Homogeneous nitrous oxide formation and destruction under combustion conditions

N 2 O decomposition and formation during the oxidation of NH 3 and HCN were studied in a quartz flow reactor in the presence of CO, NO and other gases. The emphasis is on the influence of CO and NO. In addition, the homogeneous nitrogen chemistry of fluidized bed combustion and the selective noncatalytic reduction of NO (SNR) are discussed. The rate of N 2 O decomposition in N 2 agrees with a first‐order rate expression. The presence of CO or H 2 increases the decomposition rate regardless of the additional presence of O 2 For the formation of N 2 O, HCN oxidation is more efficient than NH 3 oxidation. The presence of NO increases the amount of N 2 O formed during the oxidation of HCN or NH 3 .CO moves the N 2 O formation toward lower temperatures.
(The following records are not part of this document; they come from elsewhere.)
Magnetic moments of Hf3Co3Sb4 (I-43d)

The starting structure is that of Zr3Ni3Sb4 (I-43d), with Ni replaced by Co, and Zr replaced by Hf.

Method
VASP relaxed the atoms and the lattice in PBE, with PBE PAW potentials (Co, Sb, Hf_pv), a 520 eV cutoff, Gaussian smearing of 0.1 eV and 4×4×4 k-points along the computed cell's own vectors. The spins are collinear and spin–orbit coupling is left out, so no moment has an orbital part. An atom's moment is the part within a sphere round it, so the atoms' moments needn't add up to the cell's. In a test, a search of spin orders like the one below ended with antiparallel spins for three in four known antiferromagnets, and with parallel ones for seven in eight ferromagnets.

Computing times, on virtual CPUs of a shared Intel Xeon server
Method | k-points | Work | Runs | Total CPU time
PBE (VASP) | 4×4×4 | 1 cell of 20 atoms, relaxed | 5 | 2.8 h
A total includes any relaxation, mostly from another method's geometry, and further runs for band edges, spin states, other properties or references, whose cells and meshes can differ.

The PBE formation energy is against the pure elements, each relaxed by the same method, and has no fitted corrections. In a test on known compounds, such values lay typically 0.05 eV per atom from measured enthalpies, and over 0.18 in one case of ten. It doesn't show whether the crystal is stable against other compounds.

Results
Property | Method and value
Net spin moment of the 20-atom cell | PBE gives 0.33 μB
Formation energy | PBE gives −0.448 eV/atom
Volume | PBE gives 18.81 Å³ per atom

In PBE the state given has no atom with a moment of 0.1 μB or more, and no gap or one of under 0.1 eV. Its spins started with sizes of 2.5 μB on Co. The crystal was first relaxed from a start with parallel spins, and two other patterns of signs were then tried at that geometry. The first state is the one given. The nearest other had no atom with a moment of 0.1 μB or more, with a net moment of 0.00 μB for this cell, and lay within 1 meV per atom of Co of it, above or below. So small a difference leaves the true order open. The relaxation kept the symmetry of the atoms and their starting spins. Any distortions of under 0.02 Å were then averaged out.

Structure
The crystal is cubic, I-43d (No. 220), with a = 9.095 Å. These and the sites are of the conventional cell, and the computed one has 20 atoms.

Element | Site | Position | Spin moment in PBE (μB)
Co | 12b | 0, 1/4, 0.8750 | 0.05
Sb | 16c | 0.0747, 0.0747, 0.0747 | 0.00
Hf | 12a | 0, 1/4, 0.3750 | 0.00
TaV3O10 (P-4m2)

The starting structure is that of NbV3O10 (P-4m2), with Nb replaced by Ta.

Structure relaxed by r2SCAN+D3(BJ) in our DFT code. Relaxed separately: the machine-learned potential PET-OMat-S+D3(BJ) and the hybrid HSE06+D3(BJ) (our DFT code).

Computing times, on virtual CPUs of a shared AMD EPYC server
Method | k-points | One run
r2SCAN+D3(BJ) (our DFT code) | 4×4×6 | 50 s on 1 CPU
r2SCAN+D3(BJ) (VASP) | 4×4×6 | not given
TASK (VASP) | 4×4×6 | not given
r2SCAN+rVV10 (our DFT code) | 4×4×6 | 35 s on 1 CPU
CAM-B3LYP (our DFT code) | 2×2×3 | 57 s on 1 CPU
HSE06+D3(BJ) (our DFT code) | 2×2×3 | 37 s on 1 CPU
G0W0@HSE06 (VASP) | 2×2×3 | not given
PET-OMat-S+D3(BJ) | n/a | under 1 s on 1 CPU
One run is the wall time to compute the 14-atom cell from scratch, at fixed geometry with those k-points, plus any analysis of its bands, orbitals and charges, which differs between methods. Semilocal runs correct the energies, forces and stresses of HSE06+D3(BJ) (our DFT code) for a coarse k-mesh, and a single run's time leaves them out.

HSE06+D3(BJ) (our DFT code): In tests on layered crystals, this functional made a layer's own lattice about 1% too small, and put the layers about 3% too close.

The crystal is tetragonal (P-4m2). Its primitive cell in fractional coordinates:
a, b, c = 6.6, 6.6, 4.172 Å; α, β, γ = 90°, 90°, 90°
O 0 0.7837 0.273
O 0.5 0 0.2698
O 0.7837 0 0.727
O 0.2163 0 0.727
O 0 0.2163 0.273
O 0.5 0.2722 0.7558
O 0.2722 0.5 0.2442
O 0.7278 0.5 0.2442
O 0 0.5 0.7302
O 0.5 0.7278 0.7558
V 0.5 0 0.6498
V 0 0.5 0.3502
V 0 0 0.5
Ta 0.5 0.5 0.5

Ta has 4 O at 1.84 Å.

Property | Method and value
Formation energy (eV/atom) | r2SCAN+D3(BJ) gives −2.519, HSE06+D3(BJ) gives −2.317
Bulk modulus (GPa) | PET-OMat-S+D3(BJ) gives 58

At 0 K, rVV10 in our DFT code finds it unstable, with imaginary vibration at the zone centre (down to 80i cm⁻¹).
Crystal record: Pb3S2Se (P4/mmm)

The starting structure is that of PbS (Fm-3m), with 1/3 of the S replaced by Se in one ordered arrangement.

Structure relaxed by r2SCAN in our DFT code. Also run on that structure: the hybrid HSE06 (VASP). Relaxed separately: PBEsol (our DFT code) and the machine-learned potential SevenNet-l3i5.

Computing times, on virtual CPUs of a shared AMD EPYC server
Method | k-points | One run
r2SCAN (our DFT code) | 6×6×2 | 56 s on 1 CPU
r2SCAN (VASP) | 6×6×2 | not given
PBEsol (our DFT code) | 6×6×2 | 30 s on 1 CPU
r2SCAN-L (VASP) | 6×6×2 | not given
revTPSS (VASP) | 6×6×2 | not given
HSE12s (VASP) | 3×3×1 | not given
HSE06 (VASP) | 4×4×1 | not given
SevenNet-l3i5 | n/a | under 1 s on 1 CPU
One run is the wall time to compute the 12-atom cell from scratch, at fixed geometry with those k-points, plus any analysis of its bands, orbitals and charges, which differs between methods. Semilocal runs correct the energies, forces and stresses of HSE06 (VASP) for a coarse k-mesh, and a single run's time leaves them out.

Spin-orbit coupling is left out of the properties listed below, though the crystal holds Pb. The formation energy's elemental references include the S8 molecule. The HSE06 k-mesh is coarse, which can put its gap about 0.1 eV off.

The crystal is tetragonal (P4/mmm). Its primitive cell in extended XYZ format, in Å:
12
Lattice="4.2759 0 0 0 4.2759 0 0 0 18.1306" pbc="T T T"
S 0 0 2.99
S 0 0 9.065
S 0 0 15.141
S 2.138 2.138 0
Se 2.138 2.138 6.015
Se 2.138 2.138 12.115
Pb 0 0 0
Pb 2.138 2.138 2.95
Pb 0 0 6.033
Pb 2.138 2.138 9.065
Pb 0 0 12.098
Pb 2.138 2.138 15.181

Property | Method and value
Band gap (eV) | r2SCAN gives 0.56, HSE06 gives 0.75, PBEsol gives 0.08
Formation energy (eV/atom) | r2SCAN gives −0.680, PBEsol gives −0.547, SevenNet-l3i5 gives −0.545
Volume per atom (Å³) | r2SCAN gives 27.62, PBEsol gives 26.64, SevenNet-l3i5 gives 28.10
Bulk modulus (GPa) | PBEsol gives 57
Harmonic-mean electron mass (m_e) | r2SCAN gives 0.178, HSE06 gives 0.175
Harmonic-mean hole mass (m_e) | r2SCAN gives 0.14, HSE06 gives 0.14
Shear modulus (GPa) | PBEsol gives 31
Debye temperature from elasticity (K) | PBEsol gives 220

In r2SCAN the gap is direct; the valence edge is mainly Se p, Pb s and S p; the conduction edge is mainly Pb p and S s.

The polar vibrations of monochalcogenides of Ge, Sn or Pb are sensitive to the pseudopotential, the basis and, with a narrow gap or none, the k-mesh. Under one functional, two programs can differ on them by tens of cm⁻¹, and even on whether the cell is stable, so a difference between methods needn't come from the functional. At 0 K, PBEsol finds no imaginary vibration at the zone centre, though SevenNet-l3i5 finds it unstable, with imaginary vibration at the zone centre (down to 37i cm⁻¹).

Mg2Pb2SSeTe2 (P4mm)

This crystal was built from Cd4SSeTe2 (P4/mmm; itself made from CdS by substitution) by replacing Cd by Mg, then rearranging the Se and Te atoms into a pattern of space group P4mm, then making a 1 + 1 superlattice of Mg and Zn (100) planes, then replacing Zn by Pb.

Method
Structure relaxed by rev-vdW-DF2 in the program VASP.

Computing times, on virtual CPUs of a shared server
Method | k-points | One run
rev-vdW-DF2 (VASP) | 9×9×3 | 3.3 min on 1 CPU
r2SCAN+rVV10 (VASP) | 9×9×3 | 10 min on 2 CPUs
One run is the wall time to compute the 8-atom cell from scratch, at fixed geometry with those k-points, plus any analysis of its bands, orbitals and charges, which differs between methods.

A machine-learned potential finds that this structure, once disturbed, distorts and gains at least 39 meV per atom. The formation energy's elemental references include the S8 molecule.

Properties
Property | rev-vdW-DF2
Formation energy (eV/atom) | −0.678
Volume per atom (Å³) | 27.90

It has no band gap in rev-vdW-DF2.

Structure
data_Mg2Pb2SSeTe2
_symmetry_space_group_name_H-M 'P4mm'
_symmetry_Int_Tables_number 99
_cell_length_a 4.31
_cell_length_b 4.31
_cell_length_c 12.015
_cell_angle_alpha 90
_cell_angle_beta 90
_cell_angle_gamma 90
loop_
_atom_site_label
_atom_site_fract_x
_atom_site_fract_y
_atom_site_fract_z
S1 0 0 0.0052
Te1 0 0 0.5018
Pb1 0 0 0.7687
Mg1 0.5 0.5 0.0085
Pb2 0 0 0.2352
Mg2 0.5 0.5 0.4765
Se1 0.5 0.5 0.2388
Te2 0.5 0.5 0.7652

H 2 O increases the reaction rate where few components are present, whereas H 2 O has little influence in the presence of large amounts of a combustible component such as CO. There are indications that NO is a necessary intermediate for any significant formation of N 2 O during the oxidation of NH 3 and HCN. NO reduction is obtained when NO is initially present during oxidation of both NH 3 and HCN. These results are comparable to the respective SNR results with reductant ammonia and urea.